VIII. COMPARISONS WITH PREVIOUS YEAR(S).
A. Comparison of numbers of requests received:196,917 in FY01 vs. 235,042 in FY00, a 19.4% decrease
B. Comparison of number of requests processed:194,612 in FY01 vs. 235,090 in FY00, a 20.8% decrease
C. Comparison of median numbers of days requests were pending as of end of fiscal year:Varies by component.
D. Other statistics significant to components:Requests for expedited processing: Antitrust received 1, granted 0; BOP received 127, granted 13; Civil Rights received 12, granted 11; Criminal received 24, granted 7; ENRD received 3, granted 0; FBI received 10, granted 7; INS received 722, granted 84; USNCB received 13, granted 1.
E. Other narrative statements describing component efforts to improve timeliness of FOIA performance and to make records available to the public (e.g., backlog-reduction efforts; specification of average number of hours per processed request; training activities; public availability of new categories of records):
Civil Rights Division
The Civil Rights Division's incoming requests increased by 7.7%. Costs, however, have been declining over the past 3-4 years. This reduction is due to a decrease in the number of contractors used to process FOIA requests.
DEA is currently in the process of implementing an electronic redaction program.
INS for the past three fiscal years has allocated funding for overtime for FOIA activities. Further, the National Record Center FOIA/PA office has expanded and it processed 30% of the cases reported closed this year. Also, our electronic processing tool (FIPS) was enhanced, which allowed the staff to process more expeditiously.
FOIA Fact Sheets, which explain the FOIA process and answer many of the frequently asked questions, were prepared and put on the COPS Web site. The COPS FOIA "Electronic Reading Room," displays a list of the grants that have been announced and the names of the grantees that have received the grants.
In order to improve overall records maintenance processes, OIPR is currently installing automated document management technology. Enhanced FOIA/PA request tracking and optical scanning capabilities should maximize efficiency and streamline FOIA/PA operations.

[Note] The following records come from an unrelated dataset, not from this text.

| Formula | Theory | Remark | Result |
|---|---|---|---|
| CaGeO3/KTaO3 heterojunction (substrate: SrTiO3(001)) | an ML model of a dielectric-dependent hybrid with spin–orbit coupling | this method failed a lab check | conduction band offset of KTaO3 with respect to CaGeO3 -0.1 eV |
| BaSn0.5Ti0.5O3/Ba0.5Sr0.5HfO3 on NdScO3(001) | an ML model of a dielectric-dependent hybrid with spin–orbit coupling | this method failed a lab check | conduction band offset of Ba0.5Sr0.5HfO3 with respect to BaSn0.5Ti0.5O3 0.9 eV |
| Sr0.5Ca0.5TiO3/NaNbO3 heterojunction (substrate: LaAlO3(001)) | an ML model of a dielectric-dependent hybrid with spin–orbit coupling | this method failed a lab check | conduction band offset of NaNbO3 with respect to Sr0.5Ca0.5TiO3 -0.5 eV |
| K0.5Ag0.5TaO3/SrZrO3 heterojunction (substrate: SrHfO3(001)) | an ML model of a dielectric-dependent hybrid with spin–orbit coupling | this method failed a lab check | conduction band offset of SrZrO3 with respect to K0.5Ag0.5TaO3 1.8 eV |
| β-Al0.75In0.25GaO3/β-(Al0.75Ga0.25)2O3 heterojunction (substrate: β-Ga2O3(010)) | an ML model of a dielectric-dependent hybrid with spin–orbit coupling | this method failed a lab check | conduction band offset of β-Al1.5Ga0.5O3 with respect to β-Al0.75In0.25GaO3 1.0 eV |
| Ba0.5Sr0.5HfO3/CaGeO3 on SrTiO3(001) | an ML model of a dielectric-dependent hybrid with spin–orbit coupling | this method failed a lab check | conduction band offset of CaGeO3 with respect to Ba0.5Sr0.5HfO3 -2.0 eV |
| Ba0.5Pb0.5Hf0.75Ti0.25O3/PbTiO3 heterojunction (substrate: LaScO3(001)) | an ML model of a dielectric-dependent hybrid with spin–orbit coupling | this method failed a lab check | conduction band offset of PbTiO3 with respect to Ba0.5Pb0.5Hf0.75Ti0.25O3 -0.9 eV |
| KNbO3/BiAl0.5Ga0.5O3 heterojunction (substrate: BaSn0.25Ti0.75O3(001)) | an ML model of a dielectric-dependent hybrid with spin–orbit coupling | this method failed a lab check | conduction band offset of BiAl0.5Ga0.5O3 with respect to KNbO3 0.5 eV |
| β-(Al0.375Ga0.625)2O3/β-AlGaO3 heterojunction (substrate: β-Al0.5Ga1.5O3(010)) | an ML model of a dielectric-dependent hybrid with spin–orbit coupling | this method failed a lab check | conduction band offset of β-AlGaO3 with respect to β-Al0.75Ga1.25O3 0.3 eV |
| BiScO3/Sr0.5Pb0.5ZrO3 heterojunction (substrate: LaAl0.75In0.25O3(001)) | an ML model of a dielectric-dependent hybrid with spin–orbit coupling | this method failed a lab check | conduction band offset of Sr0.5Pb0.5ZrO3 with respect to BiScO3 0.5 eV |
| PbGeO3/KNbO3 heterojunction (substrate: La0.5Y0.5AlO3(001)) | an ML model of a dielectric-dependent hybrid with spin–orbit coupling | this method failed a lab check | conduction band offset of KNbO3 with respect to PbGeO3 1.1 eV |
| β-(Al0.375Ga0.625)2O3/β-Al0.5In0.25Ga1.25O3 heterojunction (substrate: β-Al0.75Ga1.25O3(010)) | an ML model of a dielectric-dependent hybrid with spin–orbit coupling | this method failed a lab check | conduction band offset of β-Al0.5In0.25Ga1.25O3 with respect to β-Al0.75Ga1.25O3 -0.6 eV |
| CaZr0.25Ti0.75O3/BaZrO3 heterojunction (substrate: SrTiO3(001)) | an ML model of a dielectric-dependent hybrid with spin–orbit coupling | this method failed a lab check | conduction band offset of BaZrO3 with respect to CaZr0.25Ti0.75O3 0.9 eV |
| Y0.5Bi0.5Sc0.75Lu0.25O3/SrTiO3 heterojunction (substrate: PbSnO3(001)) | an ML model of a dielectric-dependent hybrid with spin–orbit coupling | this method failed a lab check | conduction band offset of SrTiO3 with respect to Y0.5Bi0.5Sc0.75Lu0.25O3 -1.3 eV |
| CaTi0.5Ge0.5O3/BiGaO3 heterojunction (substrate: LaScO3(001)) | an ML model of a dielectric-dependent hybrid with spin–orbit coupling | this method failed a lab check | conduction band offset of BiGaO3 with respect to CaTi0.5Ge0.5O3 -0.3 eV |
| CaZrO3/KTa0.75Sb0.25O3 on LSAT(001) | an ML model of a dielectric-dependent hybrid with spin–orbit coupling | this method failed a lab check | conduction band offset of KTa0.75Sb0.25O3 with respect to CaZrO3 -2.1 eV |
| KNbO3/SrHf0.5Sn0.5O3 heterojunction (substrate: YScO3(001)) | an ML model of a dielectric-dependent hybrid with spin–orbit coupling | this method failed a lab check | conduction band offset of SrHf0.5Sn0.5O3 with respect to KNbO3 3.4 eV |
| Ca0.5Pb0.5HfO3/SrZr0.75Hf0.25O3 heterojunction (substrate: Y0.5Bi0.5Sc0.75Lu0.25O3(001)) | an ML model of a dielectric-dependent hybrid with spin–orbit coupling | this method failed a lab check | conduction band offset of SrZr0.75Hf0.25O3 with respect to Ca0.5Pb0.5HfO3 0.1 eV |
| BaHf0.5Ge0.5O3/SrZrO3 heterojunction (substrate: Ba0.5Pb0.5Sn0.5Ti0.5O3(001)) | an ML model of a dielectric-dependent hybrid with spin–orbit coupling | this method failed a lab check | conduction band offset of SrZrO3 with respect to BaHf0.5Ge0.5O3 -0.6 eV |
| Sr0.5Pb0.5TiO3/K0.5Ag0.5Ta0.75Sb0.25O3 heterojunction (substrate: AgNbO3(001)) | an ML model of a dielectric-dependent hybrid with spin–orbit coupling | this method failed a lab check | conduction band offset of K0.5Ag0.5Ta0.75Sb0.25O3 with respect to Sr0.5Pb0.5TiO3 0.2 eV |
| SrZr0.5Sn0.5O3/Sr0.5Pb0.5TiO3 heterojunction (substrate: Ba0.5Pb0.5Hf0.25Sn0.75O3(001)) | an ML model of a dielectric-dependent hybrid with spin–orbit coupling | this method failed a lab check | conduction band offset of Sr0.5Pb0.5TiO3 with respect to SrZr0.5Sn0.5O3 -2.5 eV |
| PbHf0.75Sn0.25O3/K0.5Ag0.5Ta0.75Sb0.25O3 heterojunction (substrate: SrTiO3(001)) | an ML model of a dielectric-dependent hybrid with spin–orbit coupling | this method failed a lab check | conduction band offset of K0.5Ag0.5Ta0.75Sb0.25O3 with respect to PbHf0.75Sn0.25O3 -0.1 eV |
| PbZr0.25Sn0.75O3/CaSnO3 heterojunction (substrate: KTa0.75Sb0.25O3(001)) | an ML model of a dielectric-dependent hybrid with spin–orbit coupling | this method failed a lab check | conduction band offset of CaSnO3 with respect to PbZr0.25Sn0.75O3 0.2 eV |
| BaTiO3/SrZr0.75Ge0.25O3 heterojunction (substrate: LaScO3(001)) | an ML model of a dielectric-dependent hybrid with spin–orbit coupling | this method failed a lab check | conduction band offset of SrZr0.75Ge0.25O3 with respect to BaTiO3 2.2 eV |
| β-AlGaO3/β-Ga2O3 heterojunction (substrate: β-Al1.25In0.5Ga0.25O3(010)) | an ML model of a dielectric-dependent hybrid with spin–orbit coupling | this method failed a lab check | conduction band offset of β-Ga2O3 with respect to β-AlGaO3 -1.1 eV |
| β-AlIn0.5Ga0.5O3/β-(Al0.75Ga0.25)2O3 heterojunction (substrate: β-Al0.5In0.25Ga1.25O3(−201)) | an ML model of a dielectric-dependent hybrid with spin–orbit coupling | this method failed a lab check | conduction band offset of β-Al1.5Ga0.5O3 with respect to β-AlIn0.5Ga0.5O3 0.8 eV |
| Ca0.5Pb0.5HfO3/BiAl0.25Sc0.75O3 heterojunction (substrate: CaHfO3(001)) | an ML model of a dielectric-dependent hybrid with spin–orbit coupling | this method failed a lab check | conduction band offset of BiAl0.25Sc0.75O3 with respect to Ca0.5Pb0.5HfO3 -1.2 eV |
| La0.5Bi0.5ScO3/CaSnO3 on YInO3(001) | an ML model of a dielectric-dependent hybrid with spin–orbit coupling | this method failed a lab check | conduction band offset of CaSnO3 with respect to La0.5Bi0.5ScO3 -0.6 eV |
| SrZrO3/Ba0.5Pb0.5TiO3 on BaTiO3(001) | an ML model of a dielectric-dependent hybrid with spin–orbit coupling | this method failed a lab check | conduction band offset of Ba0.5Pb0.5TiO3 with respect to SrZrO3 -1.9 eV |
| KTa0.5Sb0.5O3/PbZr0.25Sn0.75O3 on PbGeO3(001) | an ML model of a dielectric-dependent hybrid with spin–orbit coupling | this method failed a lab check | conduction band offset of PbZr0.25Sn0.75O3 with respect to KTa0.5Sb0.5O3 -0.9 eV |
| β-In0.25Ga1.75O3/β-Al1.25Ga0.75O3 on β-AlIn0.25Ga0.75O3(−201) | an ML model of a dielectric-dependent hybrid with spin–orbit coupling | this method failed a lab check | conduction band offset of β-Al1.25Ga0.75O3 with respect to β-In0.25Ga1.75O3 1.1 eV |
| β-(Al0.25Ga0.75)2O3/β-(Al0.625Ga0.375)2O3 heterojunction (substrate: β-Al1.25In0.25Ga0.5O3(010)) | an ML model of a dielectric-dependent hybrid with spin–orbit coupling | this method failed a lab check | conduction band offset of β-Al1.25Ga0.75O3 with respect to β-Al0.5Ga1.5O3 0.8 eV |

Responding to congressional and other investigative inquiries, and to an unprecedented number of FOIA requests (217% increase) resulted in a considerable expenditure of resources by the Office of the Pardon Attorney in FY01. During the fiscal year, the office received more than double the number of FOIA requests received in any single year previously, most of which were processed to completion within the 20-day statutory period.
OPR continues to emphasize two main areas to reduce its backlog. First, FOIA personnel focus on the processing of large complex requests to remove those requests from the FOIA/PA backlog. Second, there is continued emphasis placed on the processing of requests which need minimal processing. By placing an emphasis on these requests concurrently with complex requests, OPR attempts to prevent these requests from becoming part of the FOIA/PA backlog.
OPR's FOIA/PA backlog ended FY01 at a level that was consistent with that at the beginning of FY01. While the backlog increased during the second and third quarters, OPR was able to reduce the backlog by the end of the fourth quarter. During FY01, OPR hired a general paralegal who will be processing FOIA/PA requests on a part-time basis. OPR experienced an increase in the median number of days to process requests from 19 days in FY00 to 31 days in FY01. This increase is attributed to the increased demands of OPR mission-related activities on part-time FOIA staff. OPR addressed this issue by instituting procedures to expedite the final review process of less complex requests. However, OPR did reduce the median number of days for pending requests from 34 to 24 days.
The Tax Division's FOIA Unit's FY01 efforts resulted in a zero-backlog performance against a 23% increase in the number of requests from FY00.
The zero-backlog performance was made possible by continued use of new procedures adopted a year ago (computerized FOIA case-processing system, revised record retention practices, continued closer examination of incoming requests, enhanced working relations with other offices, tailored responses for especially complex requests, and continued experimentation with alternative processing techniques to speed response time, while increasing the responses' quality for all customers).
Ways to further improve median response time for complex requests have been explored. This exploration was prompted by an increase in median response time for complex requests from 12 days in the last reporting period to 21 days for this reporting period. One area still under consideration is the use of off-the-shelf FOIA redaction software in conjunction with production-level scanners.
The following efforts were made by the USPC to improve timeliness of FOIA performance: hiring of additional FOIA staff; reorganization of responsibilities for FOIA staff members; and participation in training programs.